§ **Try it**
Set down all of the data again, character for character.

§ **Given information**

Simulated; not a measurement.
{"formula": "PbGaCl3", "space_group": "C2/m", "property": "spin–orbit splittings at the band edges", "method": {"name": "r²SCAN with spin–orbit coupling", "program": "dft", "known_error": "In our tests on 11 semiconductors with no atom heavier than tellurium, r²SCAN's split-off energies were typically 5% under the measured ones (in Carrier and Wei, arXiv:cond-mat/0403409), while its gaps are usually too narrow, and its spin splittings have had only one test against measurement (Sakano et al., arXiv:1205.3005)."}, "notes": ["The bands, and so the gap, were made self-consistent with spin–orbit coupling, with no atom moved.", "The crystal has an inversion, which with time reversal keeps every level twofold, so no band's spins are split.", "Coordinates of k are in the reciprocal axes of the conventional cell.", "The remaining notes are on the crystal's structure and ground state.", "Without spin–orbit coupling, the gap in r²SCAN+rVV10 of a halide of Tl or Pb is typically about 10% too narrow.", "With spin–orbit coupling a gap in r²SCAN+rVV10 is usually too narrow, so it needn't be nearer the real one than the gap without."], "structure": {"cell": {"a": 16.855, "b": 4.346, "c": 9.234, "beta": 120.73}, "sites": [["Pb", "4i", 0.1565, 0, 0.0654], ["Ga", "4i", 0.3887, 0, 0.5582], ["Cl", "4i", 0.0368, 0, 0.2175], ["Cl", "4i", 0.2693, 0, 0.6772], ["Cl", "4i", 0.3478, 0, 0.1472]], "relaxed_in": "r²SCAN+rVV10", "starting_structure": "a calculated one from the Alexandria database"}, "values": {"r²SCAN_gap_without_the_coupling_eV": 3.19, "r²SCAN_gap_with_the_coupling_eV": 2.63, "valence_top_at": "Γ", "conduction_bottom_at": "zone-boundary point k = (0, 0, 0.5)", "valence_spin_splitting_meV": 0, "valence_spin_splitting_coefficient_α_eV_Å": 0, "conduction_spin_splitting_meV": 0, "conduction_spin_splitting_coefficient_α_eV_Å": 0}, "ground_state": {"method": "r²SCAN+rVV10", "program": "dft", "energy_above_hull_meV_per_atom": 106, "magnetic_order": "none"}, "notes_on_the_results": {"notes": ["Without the coupling, the conduction edge at the zone-boundary point k = (0, 0, 0.5) has three levels within 952 meV. With it, the second pair of levels there lies 949 meV higher than the first, and the third 1.29 eV higher. The closest fit to one threefold level has a split-off energy of 725 meV. That doesn't count as a value, since levels so far apart may be unrelated, and fit by chance.", "Without the coupling, the valence edge isn't a threefold level that lies clear of the other bands, so it gets no split-off energy."]}, "run_times": {"this_property": ["r²SCAN single point, 2 runs (10 atoms): 12 s (40 k-points) and 21 s (135 k-points) on 4 vCPUs (Intel Xeon).", "r²SCAN single point with band energies (10 atoms, 40 k-points, bands at 86 k-points): 9 s on 16 vCPUs (Intel Xeon).", "r²SCAN single point with band energies, 2 runs (10 atoms, 40 k-points): 16 s (bands at 11 k-points) and 25 s (bands at 37 k-points) on 4 vCPUs (Intel Xeon).", "r²SCAN+SOC single point with band energies (10 atoms, 40 k-points, with a search for the band edges over many further k-points): 17 s on 16 vCPUs (Intel Xeon).", "Together these used 12 vCPU-minutes."]}}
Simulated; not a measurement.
{"formula": "CsH3As4O12", "space_group": "P1", "property": "band gap", "method": {"name": "HSE06, without phonons or spin–orbit coupling, but for the values that name the coupling", "program": "dft", "known_error": "In our tests on crystals other than halides to which it gave 4 to 6 eV, HSE06 missed 14 measured band gaps by 0.4 eV on average, nearly always too narrow, and 28 edges of absorption by as much, either way."}, "notes": ["Coordinates of k are in the reciprocal axes of the conventional cell."], "values": {"band_gap_eV": 5.11, "gap_type": "indirect, but nearly direct", "valence_top_at": "zone-boundary point k = (0, 0.5, 0)", "conduction_bottom_at": "Γ", "least_direct_gap_eV": 5.14, "least_direct_gap_at": "Γ", "band_gap_with_spin_orbit_eV": 5.11}, "structure": {"cell": {"a": 5.211, "b": 7.187, "c": 8.013, "alpha": 114.93, "beta": 94.51, "gamma": 95.14}, "sites": [["Cs", "1a", -0.0051, -0.0024, -0.0009], ["H", "1a", 0.4665, 0.0279, 0.6833], ["H", "1a", 0.5147, 0.956, 0.3171], ["H", "1a", 0.9671, 0.5163, 0.0232], ["As", "1a", 0.1407, 0.3624, 0.6929], ["As", "1a", 0.3886, 0.6744, 0.5587], ["As", "1a", 0.5905, 0.3085, 0.4472], ["As", "1a", 0.8358, 0.6223, 0.3182], ["O", "1a", 0.1028, 0.7601, 0.4737], ["O", "1a", 0.0926, 0.3577, 0.8911], ["O", "1a", 0.2076, 0.6135, 0.7236], ["O", "1a", 0.3094, 0.4101, 0.3821], ["O", "1a", 0.4038, 0.2376, 0.6127], ["O", "1a", 0.4773, 0.927, 0.735], ["O", "1a", 0.5013, 0.058, 0.267], ["O", "1a", 0.5774, 0.7503, 0.3911], ["O", "1a", 0.6752, 0.5764, 0.6193], ["O", "1a", 0.7733, 0.3704, 0.2771], ["O", "1a", 0.874, 0.6342, 0.1157], ["O", "1a", 0.8805, 0.2255, 0.5255]], "relaxed_in": "r²SCAN", "starting_structure": "a guess, made by putting other elements into another crystal's structure, and relaxing or resizing it with learned potentials"}, "ground_state": {"method": "r²SCAN", "program": "dft", "energy_above_hull_meV_per_atom": 0, "band_gap_eV": 3.83, "magnetic_order": "none"}, "notes_on_the_results": {"notes": ["Spin–orbit coupling doesn't change the gap in r²SCAN on this structure, and so is taken not to change HSE06's."]}, "run_times": {"this_property": ["HSE06 single point with band energies (20 atoms, 24 k-points, bands at 4 k-points): 24 s on 16 vCPUs (AMD EPYC).", "r²SCAN+SOC single point with band energies (20 atoms, 45 k-points, with a search for the band edges over many further k-points): 60 s on 16 vCPUs (AMD EPYC).", "Together these used 22 vCPU-minutes.", "Of these, the runs added for a study of the band edges with spin–orbit coupling (methods run: r²SCAN+SOC) used 16 vCPU-minutes.", "A calculation may also rest on runs that weren't added for it."]}}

§ **Exercise answer**
Simulated; not a measurement.
{"formula": "PbGaCl3", "space_group": "C2/m", "property": "spin–orbit splittings at the band edges", "method": {"name": "r²SCAN with spin–orbit coupling", "program": "dft", "known_error": "In our tests on 11 semiconductors with no atom heavier than tellurium, r²SCAN's split-off energies were typically 5% under the measured ones (in Carrier and Wei, arXiv:cond-mat/0403409), while its gaps are usually too narrow, and its spin splittings have had only one test against measurement (Sakano et al., arXiv:1205.3005)."}, "notes": ["The bands, and so the gap, were made self-consistent with spin–orbit coupling, with no atom moved.", "The crystal has an inversion, which with time reversal keeps every level twofold, so no band's spins are split.", "Coordinates of k are in the reciprocal axes of the conventional cell.", "The remaining notes are on the crystal's structure and ground state.", "Without spin–orbit coupling, the gap in r²SCAN+rVV10 of a halide of Tl or Pb is typically about 10% too narrow.", "With spin–orbit coupling a gap in r²SCAN+rVV10 is usually too narrow, so it needn't be nearer the real one than the gap without."], "structure": {"cell": {"a": 16.855, "b": 4.346, "c": 9.234, "beta": 120.73}, "sites": [["Pb", "4i", 0.1565, 0, 0.0654], ["Ga", "4i", 0.3887, 0, 0.5582], ["Cl", "4i", 0.0368, 0, 0.2175], ["Cl", "4i", 0.2693, 0, 0.6772], ["Cl", "4i", 0.3478, 0, 0.1472]], "relaxed_in": "r²SCAN+rVV10", "starting_structure": "a calculated one from the Alexandria database"}, "values": {"r²SCAN_gap_without_the_coupling_eV": 3.19, "r²SCAN_gap_with_the_coupling_eV": 2.63, "valence_top_at": "Γ", "conduction_bottom_at": "zone-boundary point k = (0, 0, 0.5)", "valence_spin_splitting_meV": 0, "valence_spin_splitting_coefficient_α_eV_Å": 0, "conduction_spin_splitting_meV": 0, "conduction_spin_splitting_coefficient_α_eV_Å": 0}, "ground_state": {"method": "r²SCAN+rVV10", "program": "dft", "energy_above_hull_meV_per_atom": 106, "magnetic_order": "none"}, "notes_on_the_results": {"notes": ["Without the coupling, the conduction edge at the zone-boundary point k = (0, 0, 0.5) has three levels within 952 meV. With it, the second pair of levels there lies 949 meV higher than the first, and the third 1.29 eV higher. The closest fit to one threefold level has a split-off energy of 725 meV. That doesn't count as a value, since levels so far apart may be unrelated, and fit by chance.", "Without the coupling, the valence edge isn't a threefold level that lies clear of the other bands, so it gets no split-off energy."]}, "run_times": {"this_property": ["r²SCAN single point, 2 runs (10 atoms): 12 s (40 k-points) and 21 s (135 k-points) on 4 vCPUs (Intel Xeon).", "r²SCAN single point with band energies (10 atoms, 40 k-points, bands at 86 k-points): 9 s on 16 vCPUs (Intel Xeon).", "r²SCAN single point with band energies, 2 runs (10 atoms, 40 k-points): 16 s (bands at 11 k-points) and 25 s (bands at 37 k-points) on 4 vCPUs (Intel Xeon).", "r²SCAN+SOC single point with band energies (10 atoms, 40 k-points, with a search for the band edges over many further k-points): 17 s on 16 vCPUs (Intel Xeon).", "Together these used 12 vCPU-minutes."]}}
Simulated; not a measurement.
{"formula": "CsH3As4O12", "space_group": "P1", "property": "band gap", "method": {"name": "HSE06, without phonons or spin–orbit coupling, but for the values that name the coupling", "program": "dft", "known_error": "In our tests on crystals other than halides to which it gave 4 to 6 eV, HSE06 missed 14 measured band gaps by 0.4 eV on average, nearly always too narrow, and 28 edges of absorption by as much, either way."}, "notes": ["Coordinates of k are in the reciprocal axes of the conventional cell."], "values": {"band_gap_eV": 5.11, "gap_type": "indirect, but nearly direct", "valence_top_at": "zone-boundary point k = (0, 0.5, 0)", "conduction_bottom_at": "Γ", "least_direct_gap_eV": 5.14, "least_direct_gap_at": "Γ", "band_gap_with_spin_orbit_eV": 5.11}, "structure": {"cell": {"a": 5.211, "b": 7.187, "c": 8.013, "alpha": 114.93, "beta": 94.51, "gamma": 95.14}, "sites": [["Cs", "1a", -0.0051, -0.0024, -0.0009], ["H", "1a", 0.4665, 0.0279, 0.6833], ["H", "1a", 0.5147, 0.956, 0.3171], ["H", "1a", 0.9671, 0.5163, 0.0232], ["As", "1a", 0.1407, 0.3624, 0.6929], ["As", "1a", 0.3886, 0.6744, 0.5587], ["As", "1a", 0.5905, 0.3085, 0.4472], ["As", "1a", 0.8358, 0.6223, 0.3182], ["O", "1a", 0.1028, 0.7601, 0.4737], ["O", "1a", 0.0926, 0.3577, 0.8911], ["O", "1a", 0.2076, 0.6135, 0.7236], ["O", "1a", 0.3094, 0.4101, 0.3821], ["O", "1a", 0.4038, 0.2376, 0.6127], ["O", "1a", 0.4773, 0.927, 0.735], ["O", "1a", 0.5013, 0.058, 0.267], ["O", "1a", 0.5774, 0.7503, 0.3911], ["O", "1a", 0.6752, 0.5764, 0.6193], ["O", "1a", 0.7733, 0.3704, 0.2771], ["O", "1a", 0.874, 0.6342, 0.1157], ["O", "1a", 0.8805, 0.2255, 0.5255]], "relaxed_in": "r²SCAN", "starting_structure": "a guess, made by putting other elements into another crystal's structure, and relaxing or resizing it with learned potentials"}, "ground_state": {"method": "r²SCAN", "program": "dft", "energy_above_hull_meV_per_atom": 0, "band_gap_eV": 3.83, "magnetic_order": "none"}, "notes_on_the_results": {"notes": ["Spin–orbit coupling doesn't change the gap in r²SCAN on this structure, and so is taken not to change HSE06's."]}, "run_times": {"this_property": ["HSE06 single point with band energies (20 atoms, 24 k-points, bands at 4 k-points): 24 s on 16 vCPUs (AMD EPYC).", "r²SCAN+SOC single point with band energies (20 atoms, 45 k-points, with a search for the band edges over many further k-points): 60 s on 16 vCPUs (AMD EPYC).", "Together these used 22 vCPU-minutes.", "Of these, the runs added for a study of the band edges with spin–orbit coupling (methods run: r²SCAN+SOC) used 16 vCPU-minutes.", "A calculation may also rest on runs that weren't added for it."]}}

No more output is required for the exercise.